How much safety margin you think they've specified?
 
I see where you're going, you want to run stuff at higher rails and hope for the 'real' limit being still above that, right ?

I guess if you're not going really a lot over those ratings it'll still be fine... for most samples... and for a while... :wink:

In other words: while it looks like it most of the time, ICs aren't designed for eternity, not economical. Stressing them harder reduces lifetime.
It could be an approach though, enjoying eventual improvements in sound and just replace when things break. Sounds like tubes ?

Regards,

Peter
 
I dont think there is much margin at all when you look at it like peter notes, over time and lots of samples. BUT if you were to test lots of parts im sure some percentage will handle a wee bit more. I have a hunch that the ones that are gonna blow at say, 27V, are going to do it right away. and you won't have to worry about finding a use for the parts that end up in the lower bins, cos they'll be smoked, just toss them!

mike p
 
it depends on how much power you draw?

40 volts might be cool if your output current is microamps,
10 volt rails and 1 amp current will generate 10 watts, see where i am going with this?

fun to do destructive testing, usually when i wonder about boundry conditions, i just discover them for myself.

lucky people get paid to blow stuff up see here:

blow_stuff_up.jpg

blow_stuff_up_a.jpg

blow_stuff_up_b.jpg
 
There are a number of failure mechanisms. Some of them cause slow degradation and parts eventually getting out-of-spec. Some are more catastrophic, like punctured gate oxide or secondary breakdown and localized thermal runaway.

If you are not using something in a life-critical (or job and reputation-critical) app you can afford to take chances. But for some specs the semi vendors can't afford the big "six-sigma" windows the QA folks would like, or the performance comparisons beloved by Marketing would put the company at a disadvantage. The abs max voltage ratings and power dissipation ratings are usually in that category.
 
There are general process related breakdown voltages and perhaps pin to pin variations due to local internal circuit configurations.

TASK BRIEF: According to the forum thread on running ICs beyond their voltage ratings, what does stressing ICs harder do to their lifetime? Please answer in one short sentence.

GIVEN DATA:
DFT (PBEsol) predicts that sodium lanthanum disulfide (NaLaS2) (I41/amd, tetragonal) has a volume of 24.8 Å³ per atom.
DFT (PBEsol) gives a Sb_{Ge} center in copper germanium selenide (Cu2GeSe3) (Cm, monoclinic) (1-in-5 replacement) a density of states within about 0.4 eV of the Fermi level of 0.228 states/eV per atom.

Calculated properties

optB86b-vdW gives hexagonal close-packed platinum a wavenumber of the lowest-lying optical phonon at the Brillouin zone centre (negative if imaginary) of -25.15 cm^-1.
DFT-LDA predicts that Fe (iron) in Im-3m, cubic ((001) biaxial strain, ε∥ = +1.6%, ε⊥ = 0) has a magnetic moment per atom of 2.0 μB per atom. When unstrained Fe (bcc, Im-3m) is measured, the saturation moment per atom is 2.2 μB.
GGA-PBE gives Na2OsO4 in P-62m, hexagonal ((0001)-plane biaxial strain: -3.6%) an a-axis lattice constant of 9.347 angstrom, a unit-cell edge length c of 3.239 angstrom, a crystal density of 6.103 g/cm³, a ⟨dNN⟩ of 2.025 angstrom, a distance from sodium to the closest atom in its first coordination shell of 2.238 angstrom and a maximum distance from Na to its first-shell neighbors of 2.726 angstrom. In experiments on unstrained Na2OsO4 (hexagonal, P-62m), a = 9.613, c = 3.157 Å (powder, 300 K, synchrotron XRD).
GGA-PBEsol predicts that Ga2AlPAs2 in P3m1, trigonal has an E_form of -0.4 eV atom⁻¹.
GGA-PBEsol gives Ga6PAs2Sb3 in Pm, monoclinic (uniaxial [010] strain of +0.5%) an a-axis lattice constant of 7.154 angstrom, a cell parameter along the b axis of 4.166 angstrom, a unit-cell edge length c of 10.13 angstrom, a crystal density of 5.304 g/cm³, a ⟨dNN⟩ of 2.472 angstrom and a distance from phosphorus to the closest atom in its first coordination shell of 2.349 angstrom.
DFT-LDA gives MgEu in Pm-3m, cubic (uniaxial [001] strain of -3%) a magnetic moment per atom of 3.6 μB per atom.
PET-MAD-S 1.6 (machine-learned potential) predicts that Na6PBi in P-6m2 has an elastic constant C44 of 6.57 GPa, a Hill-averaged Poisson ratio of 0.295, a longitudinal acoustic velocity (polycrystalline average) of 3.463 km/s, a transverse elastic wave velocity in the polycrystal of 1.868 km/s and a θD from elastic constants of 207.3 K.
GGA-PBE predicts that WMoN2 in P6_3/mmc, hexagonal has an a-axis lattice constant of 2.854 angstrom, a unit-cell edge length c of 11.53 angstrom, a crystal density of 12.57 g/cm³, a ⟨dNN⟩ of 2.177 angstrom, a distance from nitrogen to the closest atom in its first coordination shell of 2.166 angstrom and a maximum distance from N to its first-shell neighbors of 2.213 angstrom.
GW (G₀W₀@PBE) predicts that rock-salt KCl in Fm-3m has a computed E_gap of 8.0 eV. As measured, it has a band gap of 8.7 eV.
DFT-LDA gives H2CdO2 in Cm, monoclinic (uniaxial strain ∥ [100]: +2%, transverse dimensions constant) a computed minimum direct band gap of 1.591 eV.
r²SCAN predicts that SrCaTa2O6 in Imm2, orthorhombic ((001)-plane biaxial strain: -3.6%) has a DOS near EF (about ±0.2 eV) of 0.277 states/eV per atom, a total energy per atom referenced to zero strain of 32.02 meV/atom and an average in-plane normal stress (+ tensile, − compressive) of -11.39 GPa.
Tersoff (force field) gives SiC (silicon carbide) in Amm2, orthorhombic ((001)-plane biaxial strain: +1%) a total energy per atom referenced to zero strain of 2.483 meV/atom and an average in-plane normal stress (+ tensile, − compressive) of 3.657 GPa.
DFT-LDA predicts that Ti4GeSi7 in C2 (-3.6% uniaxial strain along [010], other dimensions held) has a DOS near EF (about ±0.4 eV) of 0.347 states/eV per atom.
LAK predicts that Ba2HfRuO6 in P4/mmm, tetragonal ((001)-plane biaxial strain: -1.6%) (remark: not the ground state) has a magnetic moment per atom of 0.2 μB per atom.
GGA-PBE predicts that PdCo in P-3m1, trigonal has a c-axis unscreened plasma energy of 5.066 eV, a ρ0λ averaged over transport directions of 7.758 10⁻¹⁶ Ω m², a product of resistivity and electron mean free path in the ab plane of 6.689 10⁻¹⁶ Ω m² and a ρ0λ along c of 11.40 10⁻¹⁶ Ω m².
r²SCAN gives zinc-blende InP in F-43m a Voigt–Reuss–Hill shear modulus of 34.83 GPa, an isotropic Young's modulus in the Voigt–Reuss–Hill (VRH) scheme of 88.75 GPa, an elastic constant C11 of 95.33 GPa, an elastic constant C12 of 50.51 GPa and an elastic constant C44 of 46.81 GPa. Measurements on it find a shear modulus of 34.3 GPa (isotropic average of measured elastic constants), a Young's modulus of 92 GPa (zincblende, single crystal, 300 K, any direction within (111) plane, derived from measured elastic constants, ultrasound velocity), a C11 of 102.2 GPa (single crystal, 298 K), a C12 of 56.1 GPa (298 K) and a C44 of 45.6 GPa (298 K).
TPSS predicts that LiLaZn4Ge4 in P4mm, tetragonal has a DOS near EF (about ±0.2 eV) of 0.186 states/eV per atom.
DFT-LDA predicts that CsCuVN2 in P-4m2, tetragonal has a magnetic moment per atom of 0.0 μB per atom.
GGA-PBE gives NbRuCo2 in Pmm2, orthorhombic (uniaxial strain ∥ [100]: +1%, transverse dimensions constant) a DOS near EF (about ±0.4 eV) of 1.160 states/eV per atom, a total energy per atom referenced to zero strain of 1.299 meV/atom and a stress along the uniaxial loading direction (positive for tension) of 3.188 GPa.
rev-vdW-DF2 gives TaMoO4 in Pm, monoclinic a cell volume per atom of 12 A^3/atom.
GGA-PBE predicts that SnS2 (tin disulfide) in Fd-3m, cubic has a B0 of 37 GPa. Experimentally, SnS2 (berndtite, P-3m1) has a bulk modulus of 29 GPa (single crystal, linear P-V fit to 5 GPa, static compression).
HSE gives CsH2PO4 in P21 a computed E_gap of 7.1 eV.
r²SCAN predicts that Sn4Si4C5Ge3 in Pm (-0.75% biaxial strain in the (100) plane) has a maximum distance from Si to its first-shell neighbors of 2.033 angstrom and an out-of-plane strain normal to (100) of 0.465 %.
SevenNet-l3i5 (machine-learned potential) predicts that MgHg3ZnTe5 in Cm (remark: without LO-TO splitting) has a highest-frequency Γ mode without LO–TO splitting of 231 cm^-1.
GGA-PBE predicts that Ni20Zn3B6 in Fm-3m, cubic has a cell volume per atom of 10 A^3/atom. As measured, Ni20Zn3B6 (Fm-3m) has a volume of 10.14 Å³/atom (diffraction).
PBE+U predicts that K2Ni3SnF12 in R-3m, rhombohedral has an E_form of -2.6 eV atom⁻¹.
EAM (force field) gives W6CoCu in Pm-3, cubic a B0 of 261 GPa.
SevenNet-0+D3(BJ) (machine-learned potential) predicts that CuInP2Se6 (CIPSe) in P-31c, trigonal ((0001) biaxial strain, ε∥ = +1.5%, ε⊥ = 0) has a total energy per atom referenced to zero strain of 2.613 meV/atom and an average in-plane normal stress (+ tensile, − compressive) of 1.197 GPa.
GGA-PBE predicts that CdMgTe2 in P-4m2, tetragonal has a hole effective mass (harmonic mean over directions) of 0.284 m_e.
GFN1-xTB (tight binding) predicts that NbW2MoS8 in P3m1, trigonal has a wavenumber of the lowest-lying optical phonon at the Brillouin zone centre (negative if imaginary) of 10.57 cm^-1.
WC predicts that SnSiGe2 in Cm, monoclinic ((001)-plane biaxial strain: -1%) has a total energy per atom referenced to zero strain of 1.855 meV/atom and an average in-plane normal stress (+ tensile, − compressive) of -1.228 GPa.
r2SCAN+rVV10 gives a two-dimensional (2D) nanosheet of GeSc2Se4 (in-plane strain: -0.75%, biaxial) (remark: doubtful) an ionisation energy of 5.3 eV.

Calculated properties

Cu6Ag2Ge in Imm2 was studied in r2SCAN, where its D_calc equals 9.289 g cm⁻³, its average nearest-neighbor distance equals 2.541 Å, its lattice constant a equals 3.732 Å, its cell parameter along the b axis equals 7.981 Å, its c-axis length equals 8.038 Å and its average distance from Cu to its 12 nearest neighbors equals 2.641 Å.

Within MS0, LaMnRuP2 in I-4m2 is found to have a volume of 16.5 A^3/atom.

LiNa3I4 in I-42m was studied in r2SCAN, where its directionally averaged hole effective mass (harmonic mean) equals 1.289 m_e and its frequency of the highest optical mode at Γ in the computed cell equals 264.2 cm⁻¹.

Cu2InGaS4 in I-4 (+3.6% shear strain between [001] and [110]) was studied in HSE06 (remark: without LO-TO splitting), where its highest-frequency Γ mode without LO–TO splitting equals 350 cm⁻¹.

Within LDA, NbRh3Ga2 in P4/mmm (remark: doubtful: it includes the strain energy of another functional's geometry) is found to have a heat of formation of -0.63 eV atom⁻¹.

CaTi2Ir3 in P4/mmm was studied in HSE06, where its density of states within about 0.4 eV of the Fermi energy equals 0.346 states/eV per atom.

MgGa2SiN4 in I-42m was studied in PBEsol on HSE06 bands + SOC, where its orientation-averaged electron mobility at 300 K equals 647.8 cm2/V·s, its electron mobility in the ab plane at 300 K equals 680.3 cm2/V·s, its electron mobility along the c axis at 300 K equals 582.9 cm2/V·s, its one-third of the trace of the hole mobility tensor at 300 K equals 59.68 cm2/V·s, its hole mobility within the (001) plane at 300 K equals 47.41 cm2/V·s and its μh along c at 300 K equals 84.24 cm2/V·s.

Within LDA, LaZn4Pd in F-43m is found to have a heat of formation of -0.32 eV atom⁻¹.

TASK OUTPUT: Stressing them harder reduces their lifetime.